Consider the power series

    \[ f(x) = \sum_{n=0}^{\infty} a_n x^n \]

whose coefficients satisfy the identity

    \[ \cos x = \sum_{n=0}^{\infty} a_n (n+2)x^n. \]

Compute the coefficients a_5, a_6 and determine the value of f(\pi).

First, we know the power-series expansion of \cos x is given by

    \[ \cos x = \sum_{n=0}^{\infty} 1 - \frac{1}{2}x^2 + \frac{1}{24} x^4 - \frac{1}{720} x^6 + \cdots. \]

So, we have

    \[ 1 - \frac{1}{2} x^2 + \frac{1}{24}x^4 - \frac{1}{720} x^6 + \cdots = \sum_{n=0}^{\infty} a_n (n+2)x^n. \]

Equating like powers of x we can compute the coefficients a_5 and a_6,

    \begin{align*}  a_5 &= 0 \\[9pt]   8 a_6 &= \frac{-1}{6!} & \implies && a_6 &= \frac{-7}{8!}. \end{align*}

Then to compute the value of f(\pi) we solve the differential equation

    \begin{align*}  \cos x &= \sum_{n=0}^{\infty} a_n (n+2) x^n \\[9pt]  &= \sum_{n=0}^{\infty}n a_n x^n + 2 \sum_{n=0}^{\infty} a_n x^n \\[9pt]  &= \sum_{n=1}^{\infty} n a_n x^n + 2 \sum_{n=0}^{\infty} a_n x^n \\[9pt]  &= xy' + 2y \end{align*}

If x = 0 we have

    \[ \cos x = \sum_{n=0}^{\infty} a_n (n+2) x^n \quad \implies \quad 1 = 2a_0 \quad \implies \quad a_0 = \frac{1}{2}. \]

Therefore, f(0) = \frac{1}{2}. If x \neq 0 then we can divide the above differential equation by x to obtain the first order linear differential equation

    \[ y' + \frac{2}{x} y = \frac{\cos x}{x}. \]

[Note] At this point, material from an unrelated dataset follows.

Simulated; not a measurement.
{"formula": "SrMoO3", "space_group": "C2/m", "property": "lattice thermal conductivity", "of": {"temperature_K": 300}, "method": {"name": "harmonic phonons by finite displacements in r²SCAN+U", "program": "Our DFT code for the forces and phonopy 4.13 for the interpolation, with our own scripts for the force constants and sums", "known_error": "In our tests of r²SCAN, 11 of 136 crystals with a measured structure had an imaginary mode, and in 7 crystals whose lowest mode was at 20i to 73i cm⁻¹, VASP's lay within 9 cm⁻¹ of it."}, "notes": ["Wavevectors q are in the reciprocal axes of the conventional cell.", "The remaining notes are on the crystal's structure and ground state.", "The gap in r²SCAN+U may be too narrow, but a U on Mo or W can also open a gap in a crystal that is really a metal.", "r²SCAN+U can choose the wrong magnetic order, or give one to a crystal that really has none.", "With a U, an order of the d orbitals can distort a crystal far more than it really does."], "caution": "Some of these results are doubtful; see the notes after them.", "values": {"conductivity_W_per_m_K": null}, "structure": {"cell": {"a": 7.874, "b": 8.086, "c": 5.596, "beta": 133.94}, "sites": [["Sr", "4i", 0.2489, 0, 0.4986], ["Mo", "4e", 0.25, 0.25, 0], ["O", "4g", 0, 0.2223, 0], ["O", "4h", 0, 0.2142, 0.5], ["O", "4i", 0.3062, 0, 0.0582]], "relaxed_in": "r²SCAN+U (U = 2.7 eV on Mo)", "starting_structure": "a calculated one from the Materials Project"}, "ground_state": {"method": "r²SCAN+U", "program": "our DFT code", "energy_above_hull_meV_per_atom": 9, "magnetic_order": "antiferromagnetic"}, "notes_on_the_results": {"notes": ["No conductivity was calculated, since the Boltzmann equation needs every phonon to be real.", "There are imaginary modes at 2 of the 6 wavevectors that were calculated. The lowest calculated mode is 1611i cm⁻¹ at q = (0, 0, 1/2). It has 100% of its kinetic energy on O, and moves the atoms mostly along b. O moves furthest. So the crystal, as calculated, would distort at 0 K.", "With a Hubbard U, so large an imaginary mode probably means that the electrons' calculated state is itself unstable, or nearly so, to an order of charges or orbitals that its cell or symmetry leaves out. It then doesn't show that the real crystal distorts. So none of its frequencies counts as a value.", "Its d or f orbitals are ordered, and how its modes split depends on which of their states the search found.", "The remaining notes are on the crystal's structure and ground state.", "The crystal's relaxation began in space group Imma with 10 atoms in the primitive cell, and didn't keep that symmetry.", "The crystal lies 9 meV per atom above another structure of this formula, one from the Materials Project in space group P-1.", "Against the structure on which the magnetic orders were first compared, the lowest one's relaxation strains the crystal by up to 1.3% and shifts atoms by up to 0.09 Å."]}, "run_times": {"this_property": ["Our DFT code, r²SCAN+U single point, 82 runs (spin-polarised): from 71 s (20 atoms, 240 k-points) to 6.2 min (40 atoms, 120 k-points) on 16 vCPUs (AMD EPYC), summing to 4.1 h.", "Our DFT code, PBEsol+U single point, 6 runs (20 atoms, spin-polarised): from 11 s (24 k-points, light settings) to 28 s (32 k-points) on 4 vCPUs, summing to 1.7 min.", "Our DFT code, PBEsol+U search for the lowest filling of the orbitals, 3 runs (20 atoms, spin-polarised, light settings): from 16 s (12 k-points) to 3.6 min (16 k-points) on 4 vCPUs (Intel Xeon), summing to 4.9 min.", "Our DFT code, PBEsol+U relaxation, 4 runs (20 atoms, spin-polarised): from 12 s (36 k-points, 7 steps) to 26 s (72 k-points, 10 steps) on 16 vCPUs (AMD EPYC), summing to 72 s.", "Our DFT code, PBEsol+U single point with band energies, 2 runs (20 atoms, 150 k-points, spin-polarised): 26 s (bands at 81 k-points) and 31 s (bands at 148 k-points) on 16 vCPUs (AMD EPYC).", "Our DFT code, PBEsol+U DFPT permittivity and Born charges with their ground state (20 atoms, 96 k-points, 384-point k-mesh for the field's response in a reduced basis, spin-polarised): 4.3 min on 32 vCPUs (AMD EPYC).", "phonopy, phonon spectrum and thermal properties from given force constants (10 atoms): 4 s on 4 vCPUs (AMD EPYC).", "phonopy, phonon density of states from given force constants (10 atoms): 2 s on 4 vCPUs (AMD EPYC).", "Together these used 69 vCPU-hours."]}}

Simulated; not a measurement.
{"formula": "KLiPuBr6", "space_group": "P-31c", "property": "effective masses", "method": {"name": "r²SCAN+rVV10 without spin–orbit coupling or phonons, as the bare bands' conductivity masses, averaged over each edge's carriers at 300 K", "program": "The DFT code and BoltzTraP2 26.3.1"}, "notes": ["A carrier's mass is the harmonic mean over directions.", "The distance to the next band is the least at one k-point, among the states within 0.1 eV of the edge.", "The masses are averaged over magnetic domains.", "A density-of-states mass is that of one band with both spins which would hold as many carriers.", "The moments are held in their order, which a real crystal may have lost at 300 K. Another order, even of nearly the same energy, can halve or double a heavy mass.", "Values are capped at 50 mₑ. A heavier mass is only rough, and the interpolation's noise can make it far too light.", "In reality an actinide's 5f bands are much changed by spin–orbit coupling and by correlation, which are left out, so the figures for any edge that is made of them are only a rough guide.", "The remaining notes are on the crystal's structure and ground state.", "A partly filled 5f shell has several states in r²SCAN, and a calculation can end in one that is up to 0.1 eV per atom above the lowest, with another gap and another ranking of the magnetic orders.", "r²SCAN puts the filled 5f levels of plutonium too high and the empty ones too low, so the real gap may be much wider than r²SCAN's, as it was by 1.5 to 2 eV in our tests of three dioxides.", "r²SCAN+rVV10 can choose the wrong magnetic order, or give one to a crystal that really has none."], "caution": "Some of these results are doubtful; see the notes after them.", "values": {"electron_mass_mₑ": 26, "electron_masses_by_direction_mₑ": {"in the ab plane": 18, "along c": "over 50"}, "electron_density_of_states_mass_mₑ": 13, "effective_density_of_conduction_states_at_300_K_per_cm3": 1.2e+21, "conduction_bottom_at": "M", "distance_to_the_next_conduction_band_of_its_spin_eV": 0.0, "distance_to_the_conduction_bottom_of_the_other_spin_eV": 1.14, "hole_mass_mₑ": 3.8, "hole_masses_by_direction_mₑ": {"in the ab plane": 2.8, "along c": 15}, "hole_density_of_states_mass_mₑ": 2.6, "effective_density_of_valence_states_at_300_K_per_cm3": 1e+20, "valence_top_at": "Γ", "distance_to_the_next_valence_band_of_its_spin_eV": 0.0, "distance_to_the_valence_top_of_the_other_spin_eV": 0.44}, "structure": {"cell": {"a": 7.09, "c": 13.798}, "sites": [["K", "2b", 0, 0, 0], ["Li", "2c", "1/3", "2/3", 0.25], ["Pu", "2d", "2/3", "1/3", 0.25], ["Br", "12i", -0.003, 0.366, 0.6361]], "relaxed_in": "r²SCAN+rVV10", "starting_structure": "a calculated one from the Alexandria database"}, "ground_state": {"method": "r²SCAN+rVV10", "program": "dft", "energy_above_hull_meV_per_atom": 25, "magnetic_order": "ferromagnetic", "kind_of_order_is_decided_in_this_method": false}, "notes_on_the_results": {"notes": ["Electrons, whose edge lies at M: 17.7 mₑ in the ab plane and 520 along c, with a harmonic mean of 26.1. Their density-of-states mass, that of one band with both spins which would hold as many carriers as all their valleys do, is 13.4 mₑ. At the edge's own wavevector, the next band of its spin lies 0.01 eV higher. Among the states within 0.1 eV of the edge, that vertical distance falls to zero. The other spin's edge lies about 1.14 eV higher.", "The gap of these bands, 0.94 eV, is well under HSE06's, 2.23, so their edges may be other states than the real ones, or have other shapes.", "The remaining notes are on the crystal's structure and ground state.", "The ground state's moments on plutonium are the spins alone, without the orbital moments that spin–orbit coupling brings. The real moments on plutonium, and their order, may be quite different, or they may vanish.", "The magnetic order is undecided, since the lowest states are too close to rank with confidence.", "A distortion to a lower symmetry strains the crystal by up to 1.1% and shifts atoms by up to 0.05 Å, which is averaged out in the structure that is given."], "on_the_method": {"known_error": "We have no test on magnets or on bands as narrow as its electrons' and holes', whose masses depend strongly on the functional, and whose real carriers often hop as small polarons."}}, "run_times": {"this_property": ["r²SCAN+rVV10 single point with band energies, 6 runs (18 atoms, 75 k-points, spin-polarised): from 79 s (bands at 34 k-points) to 5.0 min (bands at 320 k-points) on 16 vCPUs, summing to 16 min.", "BoltzTraP2, band interpolation and Boltzmann transport (18 atoms, 16 bands, 151 irreducible k-points): 6 s on 4 vCPUs (Intel Xeon).", "Together these used 4.4 vCPU-hours."]}}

Now, we can solve this differential equation as follows,

    \begin{align*}  && y' + \frac{2}{x} y &= \frac{\cos x}{x} \\[9pt]  \implies && x^2 y' + 2x y &= x \cos x \\[9pt]  \implies && x^2 y' + (x^2)' y &= x \cos x \\[9pt]  \implies && \frac{d}{dx} \left( x^2 y \right) &= x \cos x &(\text{prod. rule})\\[9pt]  \implies && \int \frac{d}{dx} \left( x^2 y \right) \, dx &= \int x \cos x \, dx \\[9pt]  \implies && x^2 y &= \cos x + x \sin x + C \\[9pt]  \implies && y &= \frac{\cos x}{x^2} + \frac{\sin x}{x} + \frac{C}{x^2}. \end{align*}

Where C is an arbitrary constant.

(Incomplete. Judging by the answer in the back of the book, Apostol computes this constant as C = -1. I’m not sure how to get that though. I think we need some kind of initial condition to determine the constant, and so get a unique solution for f(x). Maybe we can assume this must be continuous at 0 and then take a limit as x \to 0? I do think that would get us to C = -1, but I don’t know why can assume f is continuous at 0. Leave a comment if you have any suggestions.)


  1. Anonymous says:

    Do it instead by comparing with the terms in the expansion of cos(x). Then the solution is straightforward, without the constant C cropping up.

  2. Artem says:

    Ok guys, I got this due to your comments and Apostol answer.
    So, by theorem 11.8, if the function is represented by a power series in the interval (a-r, a+r), then it is continuous. However, we are automatically given the condition that f(x) power series exists! Moreover, the expansion is around 0 (since all terms are x^n), so no matter what radius is, a = 0 is always in the interval of convergence. Thus, the series f(x) MUST be continuous at x = 0.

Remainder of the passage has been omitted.